__DIRECTIONS__
According to the forum thread on splitting a comma-delimited string, which character does the person asking give as an example of a replacement for the "right" commas?

*** Opening TEXT SHOWN ***

Sign in to follow this  
Followers 0
Pumbaa

How to do StringSplit when delimiter is included in split parts

18 posts in this topic

Hi All!

I need to split into parts string like below with comma delimiter:

text1,text2,text3{Join('Errors','Name','id',Error,'Group',Group)}text4,text5

As you see 3rd field includes text selflimited with { and } signs. Such constructions can appear in any field & not just once per string or even field, it also can be all the content of a field.

Using simple StringSplit gives me wrong result. I've tried to make StringSplit first based on { & } signs and then after analysing result StringSplit to parts, which are not between {}, but that's rather messy method.

I was thinking of replacing "right" commas with, for example, @ to use regular StringSplit after that. May be RexExp functions could be useful here, but I'm not too familiar with them to solve my problem.

Any suggestions?

Share this post


Link to post
Share on other sites



Recommendations.

1. I recommend you read the specs for csv format.

2. use one of the csv scripts in example scripts. Search the forum for

3. don't use commas within fields or use Chr(130) instead

4.Use a different delimeter such as semicolon or TAB

5. you may be able to create a regular expression if you can identify a pattern.

Share this post


Link to post
Share on other sites

Hope this helps.

#include <Array.au3>
Local $sString = "text1,text2,text3{Join('Errors','Name','id',Error,'Group',Group)}text4, text5"
; Create an array of each instance of the text between "{" and "}".
Local $aArray = StringRegExp($sString, "\{(.*)\}", 3)
; Replace all occurrances of "{..text in between..}" with a coma.
Local $sNewString = StringRegExpReplace($sString, "(\{.*\})", ",")
If StringRight($sNewString, 1) = "," Then $sNewString = StringTrimRight($sNewString, 1) ; Delete trailing coma if one exists.
Local $aArray2 = StringSplit($sNewString, ",", 2)
Local $iUbndA2 = UBound($aArray2)

*** Closing TEXT SHOWN ***
*** Opening RECORDS ***

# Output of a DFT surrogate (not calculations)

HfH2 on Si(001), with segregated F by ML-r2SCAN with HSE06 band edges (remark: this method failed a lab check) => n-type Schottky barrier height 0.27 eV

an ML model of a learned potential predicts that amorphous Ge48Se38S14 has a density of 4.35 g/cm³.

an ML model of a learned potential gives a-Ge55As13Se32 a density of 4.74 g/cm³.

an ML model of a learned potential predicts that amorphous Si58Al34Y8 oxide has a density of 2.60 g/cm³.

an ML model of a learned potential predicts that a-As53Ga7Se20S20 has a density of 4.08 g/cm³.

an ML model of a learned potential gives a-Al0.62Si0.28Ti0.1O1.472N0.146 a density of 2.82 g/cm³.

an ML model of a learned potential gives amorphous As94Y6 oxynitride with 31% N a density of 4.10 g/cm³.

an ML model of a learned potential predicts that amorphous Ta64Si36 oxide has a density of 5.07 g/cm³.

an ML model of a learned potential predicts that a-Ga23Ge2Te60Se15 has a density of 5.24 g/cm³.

*** Closing RECORDS ***
*** Opening RECORDS ***

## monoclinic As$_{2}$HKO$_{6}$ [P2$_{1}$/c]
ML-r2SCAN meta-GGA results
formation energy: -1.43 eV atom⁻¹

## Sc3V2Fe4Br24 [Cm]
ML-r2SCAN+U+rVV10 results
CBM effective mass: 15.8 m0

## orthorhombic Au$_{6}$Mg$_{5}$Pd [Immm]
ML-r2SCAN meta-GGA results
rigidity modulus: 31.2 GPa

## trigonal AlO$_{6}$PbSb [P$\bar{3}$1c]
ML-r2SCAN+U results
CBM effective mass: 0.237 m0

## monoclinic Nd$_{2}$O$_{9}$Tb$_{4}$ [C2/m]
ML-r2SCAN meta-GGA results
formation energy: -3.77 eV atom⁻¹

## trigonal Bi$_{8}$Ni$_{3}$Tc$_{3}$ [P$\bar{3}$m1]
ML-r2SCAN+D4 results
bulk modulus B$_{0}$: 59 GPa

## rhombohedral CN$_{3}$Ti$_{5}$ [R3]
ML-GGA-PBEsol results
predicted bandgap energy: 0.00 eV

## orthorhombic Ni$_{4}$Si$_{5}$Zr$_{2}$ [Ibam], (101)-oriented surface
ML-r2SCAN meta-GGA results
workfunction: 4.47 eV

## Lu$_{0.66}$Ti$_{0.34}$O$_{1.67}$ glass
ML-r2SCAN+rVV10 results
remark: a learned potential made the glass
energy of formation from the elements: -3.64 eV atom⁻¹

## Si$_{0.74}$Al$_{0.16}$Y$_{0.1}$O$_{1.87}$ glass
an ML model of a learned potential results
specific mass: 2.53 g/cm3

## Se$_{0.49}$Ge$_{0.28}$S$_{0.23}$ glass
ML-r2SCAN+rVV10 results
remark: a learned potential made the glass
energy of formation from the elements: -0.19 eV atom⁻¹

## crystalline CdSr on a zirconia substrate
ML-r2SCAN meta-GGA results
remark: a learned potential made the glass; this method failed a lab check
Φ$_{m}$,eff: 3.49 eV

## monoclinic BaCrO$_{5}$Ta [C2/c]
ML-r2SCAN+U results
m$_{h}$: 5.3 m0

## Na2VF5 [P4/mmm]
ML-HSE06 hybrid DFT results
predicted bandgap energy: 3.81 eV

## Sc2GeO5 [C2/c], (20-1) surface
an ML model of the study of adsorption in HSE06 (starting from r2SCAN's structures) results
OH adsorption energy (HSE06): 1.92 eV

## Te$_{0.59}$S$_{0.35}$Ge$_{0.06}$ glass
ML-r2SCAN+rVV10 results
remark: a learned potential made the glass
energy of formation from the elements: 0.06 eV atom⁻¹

*** Closing RECORDS ***
*** Opening RECORDS ***

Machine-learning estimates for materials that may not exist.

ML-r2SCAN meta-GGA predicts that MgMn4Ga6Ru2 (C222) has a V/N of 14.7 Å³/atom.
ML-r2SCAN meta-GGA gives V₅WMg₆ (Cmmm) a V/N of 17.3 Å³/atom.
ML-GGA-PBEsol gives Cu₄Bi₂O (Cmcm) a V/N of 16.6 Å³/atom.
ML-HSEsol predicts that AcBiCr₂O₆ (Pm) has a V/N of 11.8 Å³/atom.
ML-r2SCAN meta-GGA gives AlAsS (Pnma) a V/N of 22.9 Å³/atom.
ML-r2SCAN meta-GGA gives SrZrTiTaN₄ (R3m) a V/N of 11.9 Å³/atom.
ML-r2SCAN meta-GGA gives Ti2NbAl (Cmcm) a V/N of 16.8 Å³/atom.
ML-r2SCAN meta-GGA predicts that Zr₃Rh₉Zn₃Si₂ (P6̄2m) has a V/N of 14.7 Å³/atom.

*** Closing RECORDS ***

__SOLUTION TO THE EXERCISE__
The @ character.